The South Carolina Supreme Court won't allow another execution in the state until it determines a minimum amount of time between sending inmates to the death chamber.
The state's next execution, scheduled for Sept. 20, is still on for inmate Freddie Eugene Owens. It would be the first execution in South Carolina in over 13 years after the court cleared the way to reopen the death chamber last month.
But as it set Owens' execution date Friday, the court also agreed to take up a request from four other death row inmates who are out of appeals to require the state to wait at least three months between executions.
In its response, state prosecutors suggested setting the minimum at no longer than four weeks between executions.
Currently, the Supreme Court can set executions as close together as a week apart. That accelerated schedule would rush lawyers who are trying to represent multiple inmates on death row, a lawyer for the inmates wrote in court papers.
Prison staff who have to take extensive steps to prepare to put an inmate to death and could cause botched executions, attorney Lindsey Vann said.
Neither argument is a good reason to wait for three months, state prosecutors responded in offering up to a four-week delay.
“The Department of Corrections staff stands ready to accomplish their duty as required by our law with professionalism and dignity,” Senior Deputy Attorney General Melody Brown wrote in a response drafted after speaking to prison officials.
It is not immediately known when the justices will rule.
South Carolina has held executions in rapid succession before. Two half brothers were put to death in one night in December 1998. Another execution followed on each of the next two Fridays that month, with two more in January 1999.
Owens, 46, has until the end of next week to decide whether he wants to die by lethal injection, electrocution or the firing squad. His lawyers said he is waiting for prison officials to submit a sworn statement this week about the purity, potency and quality of the lethal injection drug under the terms of a new state law limiting how much information about execution procedures is released, and to see if it satisfies both the state and federal courts.

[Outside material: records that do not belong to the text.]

Q: What does optB88-vdW//rev-vdW-DF2 give for the reaction Mo(CH2CHCH2)Cp(CO)2* → Mo(cyclo[CCHCHCHCH])(CH2CHCH2)(CO)2* + H* on Mo(110) precovered with 1.1 (Cp) per nm² (simulation cell of 1.75 nm² in the surface plane) (remark: the same calculation in rev-vdW-DF2 missed its lab check on clean surfaces' barriers)?
A: The transition-state energy referenced to the vapour-phase reactant is -3.90 eV and the transition-state energy relative to that on the clean surface, both referenced to the gas phase is -0.09 eV.

Task: estimate the harmonic transition-state theory on RPBE//rev-vdW-DF2 result for the reaction Al(CH3)3* → Al(CH3)2* + CH3* on Al/Ni-terminated NiAl(110) precovered with 0.6 iPr-amd per nm² (1.64 nm² cell, iPr-amd: N,N'-diisopropylacetamidinate) (remark: may be too fast, as any rise to the separated fragments isn't counted).
Answer: log10 of the rate constant of the forward reaction in s⁻¹ at 200 °C 9.4, log10 of the rate constant of the forward reaction in s⁻¹ at 300 °C 10.0, log10 of the rate constant of the forward reaction in s⁻¹ at 400 °C 10.4 and log10 of the reactive sticking coefficient at 300 °C, neglecting site blocking by the layer -9.0

Q: What does HSE06 ΔSCF on r2SCAN+rVV10 geometries give for a C atom (in C5H8O2; bonded to 3 H and C; one of 2 alike) of reacted acetylacetone (enol) (inserted into a surface Si-Si bond) on Si(100)-(2×1) with every dimer capped by one NH2 and one H, the NH2 groups aligned on one side of the row (adsorption density 0.85 nm⁻²) (remark: not checked against measurements; other products may be lower)?
A: The carbon 1s core-electron binding energy shift (ΔCEBE) relative to the C site bonded to 3 H and one C in gaseous H(acac), 1.49 Å from its non-hydrogen neighbor is -1.81 eV.

Task: estimate the PBEsol on r2SCAN geometries result for copper interstitial in amorphous CaMgSi2O6 (ensemble mean over amorphous models, lowest-energy site in each) (remark: not checked against measurements; a learned potential made the glass).
Answer: double donor level (+/2+) above Ev 0.54 eV and transition level (-/+) above Ev 3.28 eV

Q: What does rev-vdW-DF2 give for hydrogen adatom on CO-precovered rhodium (111) (4.0 × 10¹⁴ CO per cm²) (simulation cell of 1.01 nm² in the surface plane)?
A: The total net Bader charge summed over the adsorbate atoms is -0.14 e, the ΔWF on adsorption is 0.00 eV and the highest harmonic vibrational frequency of the adsorbate is 1141 cm⁻¹.

Task: estimate the r2SCAN meta-GGA result for Sb-doped monoclinic HfO2 (P21/c) with Sb on 18.8% of cation sites and charge-compensating vacancies on 4.69% of O sites (relaxed lattice parameters and positions (zero stress), one Hf26Sb6O61 SQS, no configurational averaging) (remark: not checked against measurements).
Answer: calculated band gap Eg (counting any defect levels) 2.27 eV

Q: What does PBEsol + Boltzmann transport with a constant mean free path give for tetragonal RhPb2 (space group I4/mcm) (r²SCAN geometry) (remark: not checked against measurements)?
A: The [ρ(B) − ρ(0)]/ρ(0) (orbital, B ⊥ J, mean of three axes, Bλ = 100 T nm) is 3.1 %, the [ρ(B) − ρ(0)]/ρ(0) (orbital, B ⊥ J, mean of three axes, Bλ = 1000 T nm) is 70 %, the orbital LMR at B × MFP = 100 T nm (mean of three axes) is 1.6 % and the orbital LMR at B × MFP = 1000 T nm (mean of three axes) is 27 %.

Q: What does B2GP-PLYP-D3(BJ)//ωB97X-D3(BJ) give for the gas-phase dissociative electron attachment e⁻ + CuEt → Cu + C2H5⁻ (remark: not checked against measurements)?
A: The thermochemical onset at 0 K is 2.53 eV.

Task: estimate the optB88-vdW//r2SCAN+rVV10 result for the reaction [C6H6N]* + Ru(dmbd)(CO)3 → [C6H6N]Ru(dmbd)(CO)2* + CO (Ru(dmbd)(CO)3 = tricarbonyl(2,3-dimethylbutadiene)ruthenium) at a full inhibitor layer of aniline (bound by aniline → C6H6N* + ½ H2; 4.5 per nm²) on bare TiN(100) (1.78 nm² cell) (remark: not checked against measurements; from a constrained structure, not a true saddle; its electronic state is in doubt).
Answer: activation energy from the adsorbed state 4.88 eV

Q: What does r2SCAN+rVV10 give for polar orthorhombic (Pca21) HfO2 with La on 3.12% of the cation sites, Al on 3.12% of the cation sites and compensating vacancies on 1.56% of the O sites (stress-free, one quasi-random Hf30LaAlO63 cell)?
A: The average QTAIM atomic charge of La is 2.12 e, the average QTAIM atomic charge of Hf is 2.73 e, the average QTAIM atomic charge of Al is 2.59 e and the average QTAIM atomic charge of O is -1.37 e.

Task: estimate the r2SCAN meta-GGA result for wurtzite ZnO (stress-free) (remark: the same calculation in r2SCAN+rVV10 missed its lab check).
Answer: εxx^∞ (x ⊥ c) 4.34 and high-frequency dielectric constant parallel to the c axis 4.40

Task: estimate the transition-state theory on optB88-vdW//r2SCAN+rVV10 result for (cyclopentadienyl)trimethoxohafnium adsorbed on a full inhibitor layer of butanethiol (bound by BuSH → C4H9* + S* + ½ H2; 2.7 per nm²) on clean W(110) surface (lateral cell area: 1.48 nm²) (remark: not checked against measurements; with estimated vibrations).
Answer: Arrhenius activation energy Ea,des for desorption of the intact molecule, T = 250 °C 0.94 eV, log10 of the molecular desorption rate constant in s⁻¹ at 150 °C 7.1, log10 of the molecular desorption rate constant in s⁻¹ at 250 °C 9.2 and log10 of the molecular desorption rate constant in s⁻¹ at 350 °C 10.7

South Carolina's last execution was in 2011. Since then, the three drugs the state used to kill inmates expired and prison officials could not obtain any more.
To restart executions, lawmakers changed the lethal injection protocol to use only one drug and added the firing squad.

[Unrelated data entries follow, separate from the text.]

We ran DFT (PBE) on a (100)-oriented orthorhombic Zn3Cd2Se4Te surface (Imm2, orthorhombic) (8.5 Å thick layer) and found that its ionization potential is 5.51 eV.
We ran DFT (PBE) on a neutral vacant silicon site in a sheet of silicon ditelluride (SiTe2) (36-site supercell) and found that its height between the outermost atoms is 3.386 Å, its mean outward shift of the defect site's first shell of neighbours is 0.121 Å and its largest shift of a host atom is 0.121 Å.
When substitutional chlorine on the sulfur site (site 3 of 4) in trigonal Mo3WS4Te4 (P3m1, trigonal) (site fraction 1/16) is calculated with r2SCAN meta-GGA (remark: doubtful), the net spin moment of the cell is 0.249 μB and the largest spin moment on one atom is 0.086 μB.
When a 2D slab of rhombohedral SnSb2Te4 (R-3m, rhombohedral) (2 layers thick) is calculated with DFT-LDA, the calculated band gap is 0.40 eV.
We ran DFT (PBE) on a (11-20)-oriented trigonal GeSi3 surface (P3m1, trigonal) (H-capped slab of thickness 15.6 Å) and found that its electron affinity is 3.53 eV.
When a sheet of Ti2Sn3S10 (C2/m) (2 layers) is calculated with PBE+D3(BJ), the ionization potential is 6.35 eV.
When hexagonal VRu3Zr3Si2 (P-62m, hexagonal) is calculated with r2SCAN meta-GGA, the volume is 16.1 Å³/atom.
We ran DFT (PBEsol) on monoclinic Al3LiCa2 (C2/m, monoclinic) and found that its volume is 21.4 Å³/atom.
When the (110) face of tetragonal hafnium zirconate (HfZrO4) (I41/a, tetragonal) (7.2 Å thick layer) is calculated with DFT (PBE), the calculated smallest direct gap is 3.666 eV.
When a neutral Te-on-Sc antisite (12-fold site) in Sc6GaTe2 (P-62m) (27-atom cell) is calculated with DFT (PBEsol), the mean outward shift of the defect site's first shell of neighbours is 0.028 Å and the largest shift of a host atom is 0.380 Å.
When O substituting for C (next to 6 Ta) in Ta3Hf2C5 (I4/mmm) (4% O) is calculated with WC, the density of states within about 0.4 eV of the Fermi level is 0.265 states/eV per atom.
We ran DFT (PBEsol) on HgZnSe2 (P63mc) and found that its bulk modulus is 56 GPa.
We ran DFT (PBE) on hexagonal MoZrN2 (P-6m2, hexagonal) (remark: without LO-TO splitting) and found that its highest zone-center phonon is 524 cm-1.
When a 2D slab of Al2SeS is calculated with DFT (PBE), the lattice constant a is 3.678 Å, the lattice constant b is 6.370 Å, the mean distance to the nearest neighbour is 2.401 Å, the height between the outermost atoms is 4.830 Å and the mean distance from Al to its 4 nearest neighbours is 2.449 Å.
When CoCu2 (I4/mmm) is calculated with MEAM (force field), the volume is 11.7 Å³/atom.
When orthorhombic ZrBaTe6 (Amm2, orthorhombic) is calculated with PBE+D3(BJ), the lattice constant a is 4.308 Å, the lattice constant b is 4.324 Å, the lattice constant c is 26.02 Å, the density is 6.810 g/cm³, the mean distance to the nearest neighbour is 3.085 Å and the mean spacing of the layers is 13.01 Å.
We ran r2SCAN+rVV10 on a neutral selenium self-interstitial in monoclinic aluminium monoselenide (AlSe) (C2/m, monoclinic) (36-atom supercell, Se-rich conditions) (remark: doubtful: it includes the strain energy of another functional's geometry) and found that its formation energy is -0.39 eV.
When trigonal Zn3Pd3NiLa2Ge3 (P3m1, trigonal) is calculated with r2SCAN meta-GGA, the density of states within about 0.4 eV of the Fermi level is 0.436 states/eV per atom.
Experiment gives BN (cubic, F-43m) an electron affinity of -0.3 eV. When a 2D slab of rhombohedral boron nitride (1L) is calculated with MS2, the electron affinity is 0.98 eV.
In experiments on SnSeS (alloy, P-3m1), the band gap is 1.59 eV (nanostructure, diffuse reflectance). When orthorhombic SnSeS (Imma, orthorhombic) is calculated with DFT-LDA (remark: doubtful: the cells may differ in a second way, such as a distortion that only some of them made, so their differences needn't come from the stated change), the calculated band gap is 0.25 eV.
When orthorhombic WVN2 (Imm2, orthorhombic) is calculated with DFT (PBEsol), the lattice constant a is 2.802 Å, the lattice constant b is 5.473 Å, the lattice constant c is 4.833 Å, the density is 11.77 g/cm³, the mean distance to the nearest neighbour is 2.109 Å and the shortest distance between two atoms is 2.107 Å.
We ran DFT (PBEsol) on monoclinic MoWTe4 (C2/m, monoclinic) (remark: doubtful) and found that its hole mass (harmonic mean over directions) is 0.599 m_e.
We ran DFT (PBEsol) on trigonal GeSi3O8 (P3, trigonal) (remark: doubtful: it includes the strain energy of another functional's geometry) and found that its formation energy is -2.46 eV/atom.
When Al substituting for Hg in KHgAs (P63/mmc) (1 in 8) is calculated with r2SCAN meta-GGA, the substitution energy is 0.16 eV.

Calculations on CoHPO3·H2O (Pca2_1) with r2SCAN+rVV10 yield a largest atom-resolved magnetic moment of 2.59 Bohr magnetons, a spontaneous magnetization of 0.00 T and an E(lowest non-FM order) − E(FM) of -2 meV per magnetic atom.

“Executions scheduled close in time would yield a high risk of error because it has been a significant time since the last execution, one method is antiquated, and the other two are untested,” Vann said.
The inmates' motion includes interviews in news articles in which a variety of prison employees spoke about how difficult it is to perform executions or to work closely with condemned inmates.
The South Carolina inmates are asking for 13 weeks between executions, citing problems Oklahoma encountered when it tried to accelerate the pace of executions there, leading to problems with carrying out death sentences. Oklahoma Attorney General Gentner Drummond said in January 2023 that holding an execution each month was burdening prison staff.
State prosecutors wrote that Oklahoma's death penalty laws are different and can't be compared to South Carolina's execution procedures.
Owens was convicted of the 1997 killing of a Greenville clerk in a convenience store robbery.
The other South Carolina inmates who are out of appeals are:
— Richard Moore, 59, convicted of killing a convenience store clerk in Spartanburg in 1999.
— Brad Sigmon, 66, convicted of beating to death his estranged girlfriend's parents with a baseball bat in Greenville County in 2001.
— Marion Bowman, 44, convicted of killing an Orangeburg woman and setting her body on fire because she owed him money in 2001.
— Mikal Mahdi, 41, convicted of shooting an off-duty police officer at his home in Calhoun County and setting his body on fire in 2004.
South Carolina currently has 32 inmates on its death row.